For this problem, we can start to determine all values of the action-value function $$q^{\pi}(s,a)$$. The following table

$$\begin{array}{ccc} \hline s& a & q^{\pi}_{s,a} \\ \hline 1 & 1 & -4\\ 1 & -1 & -6\\ 2 & 1 & -3\\ 2 & -1 & -5\\ 3 & 1 & -2\\ 3 & -1 & -4\\ 4 & 1 & -1\\ 4 & -1 & -3\\ \hline \end{array}$$

The exact solution $$q^{\pi}(s,a)$$ is given by

$$q^{\pi}(s,a)=\sum_{\tilde{s},\tilde{a}}q^{\pi}_{\tilde{s},\tilde{a}}\delta(s-\tilde{s})\delta(a-\tilde{a}).$$

In which $$\delta(x)$$ is $$1$$ if $$x=0$$ and $$0$$ for all other $$x$$. You can see that the exact feature vector would consist of these basis functions $$\phi_{\tilde{s},\tilde{a}}(s,a)=\delta(s-\tilde{s})\delta(a-\tilde{a})$$.

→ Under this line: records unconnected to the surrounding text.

BaRhPdBi2 (P21/m) | r²SCAN+rVV10 | states at the Fermi level 0.61 per eV per atom
Mg5Pt4Au (P4/mmm) | r2SCAN meta-GGA | states at the Fermi level 0.22 per eV per atom
Ba3PtIn2 (C2/c) | r2SCAN meta-GGA | states at the Fermi level 0.69 per eV per atom
Mg3Rh2IrIn3 (P-62m) | r2SCAN meta-GGA | states at the Fermi level 0.44 per eV per atom
Cu2ZrGa (Fm-3m) | r2SCAN meta-GGA | states at the Fermi level 0.28 per eV per atom
AuInP2 (C2/m) | r2SCAN meta-GGA | states at the Fermi level 0.20 per eV per atom
La3Pd2ZnIn3 (P-62m) | r2SCAN meta-GGA | states at the Fermi level 0.45 per eV per atom
Ta2V3Cu (P63/mmc) | r2SCAN meta-GGA | states at the Fermi level 0.81 per eV per atom
Sc2ZrNiCu2Ga3 (Amm2) | r2SCAN meta-GGA | states at the Fermi level 0.44 per eV per atom
Th2Pt3CuAl4 (P-4m2) | r2SCAN meta-GGA | states at the Fermi level 0.59 per eV per atom
Sn6P2TeSe3 (C2/m) | r²SCAN+rVV10 | states at the Fermi level 0.37 per eV per atom
Ba4AuI2Br (P2/m) | r²SCAN+rVV10 | states at the Fermi level 0.53 per eV per atom
La2Zn3Si6 (Cmcm) | r2SCAN meta-GGA | states at the Fermi level 0.24 per eV per atom
Hf5Ru4Cu (P4/mmm) | r2SCAN meta-GGA | states at the Fermi level 0.33 per eV per atom
rock-salt ThN | r2SCAN meta-GGA | states at the Fermi level 0.51 per eV per atom
Mg2Ru5AlP2 (P4/mbm) | r2SCAN meta-GGA | states at the Fermi level 0.56 per eV per atom
NbCrSi (P-62m) | r2SCAN meta-GGA | states at the Fermi level 0.48 per eV per atom
MgGa5Al (P4/mmm) | r2SCAN meta-GGA | states at the Fermi level 0.32 per eV per atom
AgSn (P63/mmc) | r2SCAN meta-GGA | states at the Fermi level 0.36 per eV per atom
MnCu2Zn (Fm-3m) | r2SCAN meta-GGA | states at the Fermi level 0.40 per eV per atom
ZrCrPt14 (P4/mmm) | r2SCAN meta-GGA | states at the Fermi level 1.14 per eV per atom
Ce2PdCuSb4 (P-4m2) | r²SCAN+rVV10 | states at the Fermi level 0.68 per eV per atom
CaNi2Sb2 (I4/mmm) | r2SCAN meta-GGA | states at the Fermi level 0.45 per eV per atom
CaRh6Ge4 (P-6m2) | r2SCAN meta-GGA | states at the Fermi level 0.39 per eV per atom
BaSrPd2As2 (P-3m1) | r²SCAN+rVV10 | states at the Fermi level 0.65 per eV per atom
Ca2Pt4Sn3 (Cmce) | r2SCAN meta-GGA | states at the Fermi level 0.44 per eV per atom
La2Ir3Sb4 (Pnma) | r2SCAN meta-GGA | states at the Fermi level 0.58 per eV per atom
ScTiZn2 (Fm-3m) | r2SCAN meta-GGA | states at the Fermi level 0.46 per eV per atom
Sc2Cr4Ge3C3 (C2/c) | r2SCAN meta-GGA | states at the Fermi level 0.29 per eV per atom
Ba2SrTaO6 (P21/c) | r2SCAN meta-GGA | states at the Fermi level 0.42 per eV per atom
HfPt2Zn (Fm-3m) | r2SCAN meta-GGA | states at the Fermi level 0.43 per eV per atom
Ca5Au6 (Immm) | r2SCAN meta-GGA | states at the Fermi level 0.52 per eV per atom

Computed values

formula & space group & system & theory & remark & result & lab value \\
\hline
monoclinic CuScSrTe$_{3}$ & No. 11 & - & HSE03 & - & calculated widest band gap in the vicinity of the Fermi level 0.767 eV; calculated energy gap between occupied and unoccupied states 0.767 eV & - \\
tetragonal Co$_{5}$FeZn$_{2}$ & No. 139 & (1 0 0) facet, 9.8 Å thick film & DFT-PBEsol & - & E$_{vac}$ − E$_{F}$ 4.95 eV & - \\
tetragonal GaMgPd$_{2}$Sr & No. 119 & neutral Sr self-interstitial, 25-atom simulation cell, with respect to the elemental phases & OFR2 & doubtful: it includes the strain energy of another functional's geometry & defect formation enthalpy ΔH$_{f}$ 2.27 eV & - \\
cubic Fe$_{13}$Si$_{3}$ & No. 221 & neutral Fe vacancy (site 2 of 4), periodic cell with 32 atoms & DFT-r2SCAN & - & N(E) within ~0.4 eV of E$_{F}$ 0.651 states/eV per atom; spin polarisation in the vicinity of the Fermi level -33.79 %; net μ$_{spin}$ per cell 54.99 Bohr magnetons; maximum local spin moment 2.672 Bohr magnetons & - \\
LaAu2ZnAl & I-4m2 & - & MS-PBEl & doubtful: it includes the strain energy of another functional's geometry & ΔE$_{f}$ -0.74 eV/atom & - \\
GaAlAsSb & Pmc21 & (010) surface, 14.4 Å film & BEEF-vdW & - & electron affinity (EA) 4.44 eV & - \\
hexagonal Ga$_{2}$NiSc$_{6}$ & No. 189 & neutral Sc vacancy (14-fold site), periodic cell with 27 atoms & DFT-r2SCAN & - & largest host-atom relaxation distance 0.357 Å & - \\
AuAg & Pmma & (001) surface, 20.0 Å film & DFT (LDA) & - & N(E) within ~0.2 eV of E$_{F}$ 0.290 states/eV per atom & - \\
MgNiSi & Pnma & (010) surface, 11.9 Å film & r2SCAN+rVV10 & - & E$_{vac}$ − E$_{F}$ 4.53 eV & - \\
wolframite-type MgMoO4 & P2/c & (001) surface, 9.8 Å film & TM & - & calculated lowest direct band-gap energy E$_{dir}$ 3.352 eV & MgMoO4 (C2/m): optical gap 4.97 eV (the energy at which the edge's Urbach tails converge, from 100 to 500 K, by optical absorption, on a single crystal) \\
SrPb3Ti2O8 & Amm2 & - & PET-OMat-S (machine-learned potential) & - & maximum zone-centre vibrational frequency of the computational cell 761.2 cm⁻¹ & - \\
Li6AsPS2Se6 & Cm & - & DFT-PBEsol & - & ΔE$_{f}$ -0.75 eV/atom & - \\
orthorhombic Al$_{8}$Co$_{4}$Sc & No. 71 & substitutional Pb on the Al site (next to 5 Al, 4 Co and 1 Sc), 1 of 16 replaced & DFT-PBEsol & doubtful: it relaxed to a cell whose proportions differ from the given one's by over 8% & substitution energy E$_{sub}$ 1.81 eV & - \\
NiIn6 & P4/mmm & - & DFT-r2SCAN & doubtful: the k-mesh, or the interpolation on it, may be too coarse & unit cell dimension a 4.494 Å; cell parameter along the c axis 8.074 Å; mean distance to the closest neighbouring atom 2.845 Å & - \\
hexagonal NbS$_{2}$ & No. 187 & - & r2SCAN+rVV10 & - & N(E) within ~0.4 eV of E$_{F}$ 0.699 states/eV per atom & - \\
Br$_{2}$SeSr$_{2}$ & - & isolated sheet & DFT-HSE06 & - & electron affinity (EA) 2.86 eV & - \\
Computed values

crystal & space group & case & method & remark & result & observed \\
\hline
KCaCl3 (potassium calcium trichloride) & Cmcm & - & LDA & - & calculated maximum gap around the Fermi energy 5.008 eV; calculated energy gap between occupied and unoccupied states 5.008 eV & - \\
YTlSSe & P63mc & P_S, substitution level 1/8 & LC-ωPBE & doubtful & calculated maximum gap around the Fermi energy 4.456 eV; cell spin magnetic moment 1 μ_B; largest local spin magnetic moment μ_spin 0.554 μ_B & - \\
BaCaZnS3 & Cmcm & neutral S_i, 36 atoms/cell & LDA & - & calculated maximum gap around the Fermi energy 1.421 eV; calculated energy gap between occupied and unoccupied states 1.421 eV & - \\
PdTl2Br2Cl4 & I4/mmm & - & DD-r2SCANH & - & calculated maximum gap around the Fermi energy 1.646 eV; calculated energy gap between occupied and unoccupied states 1.646 eV & - \\
La3YSc2O9 & Cm & neutral V_Sc (4-fold site), 45 atoms/cell & r2SCAN+rVV10 & - & calculated maximum gap around the Fermi energy 2.803 eV; calculated energy gap between occupied and unoccupied states 0.805 eV & - \\
HgAl2S4 & I-4 & - & HSE12s & - & calculated maximum gap around the Fermi energy 3.207 eV; calculated energy gap between occupied and unoccupied states 3.207 eV & - \\
MgZn3S4 & P3m1 & - & r2SCAN+D4 & - & calculated maximum gap around the Fermi energy 2.834 eV; calculated energy gap between occupied and unoccupied states 2.834 eV & Zn0.75Mg0.25S (alloy, P63mc): band gap = 3.95 eV (film, 300 K, optical transmission) \\
ScSbTe & I4/mmm & Se_Te, substitution level 1/10 & PBE0 & doubtful & calculated maximum gap around the Fermi energy 0.448 eV; calculated energy gap between occupied and unoccupied states 0.448 eV & - \\
MgV2O6 (magnesium metavanadate) & C2/m & - & HSE06 & doubtful: a label or description may not fit the structure that was computed & calculated maximum gap around the Fermi energy 4.162 eV; calculated energy gap between occupied and unoccupied states 4.162 eV & - \\
BeAg2GeO4 & I-4 & - & PBEsol & - & calculated maximum gap around the Fermi energy 0.440 eV; calculated energy gap between occupied and unoccupied states 0.440 eV & - \\
NaIn2GaI4 & P2/m & neutral V_Na, 32 atoms/cell & WC & - & calculated maximum gap around the Fermi energy 1.094 eV; calculated energy gap between occupied and unoccupied states 0.000 eV & - \\
alpha-SrCN2 & Pnma & Ba substituting for Sr, 1 in 8 & r2SCAN+rVV10+SOC & - & calculated maximum gap around the Fermi energy 3.744 eV; calculated energy gap between occupied and unoccupied states 3.744 eV & - \\
Pb5Sn2Se2Te5 & Cm & Ga_Pb (site 5 of 5), substitution level 1/15 & r²SCAN & - & calculated maximum gap around the Fermi energy 0.398 eV; calculated energy gap between occupied and unoccupied states 0.000 eV & - \\
SnSi4 & Cm & - & HISS & - & calculated maximum gap around the Fermi energy 0.755 eV; calculated energy gap between occupied and unoccupied states 0.755 eV & - \\
beta-MgMoO4 & C2/m & - & EV93 & - & calculated maximum gap around the Fermi energy 4.009 eV; calculated energy gap between occupied and unoccupied states 4.009 eV & band gap = 4.97 eV (single crystal, optical absorption edge) \\
CsBiNb2O7 & Pmc21 & - & PBEsol & - & calculated maximum gap around the Fermi energy 2.556 eV; calculated energy gap between occupied and unoccupied states 2.556 eV & - \\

But we could also approximate action-value function by

$$\hat{q}(s,a)=-6+s+a,$$

which would yield $$\phi_0=-6$$, $$\phi_1(s,a)=s$$ and $$\phi_2(s,a)=a$$. This approximation would perfectly approximate the exact action-value function at the specified values of $$s$$ and $$a$$. But it is using different basis functions (which are the features).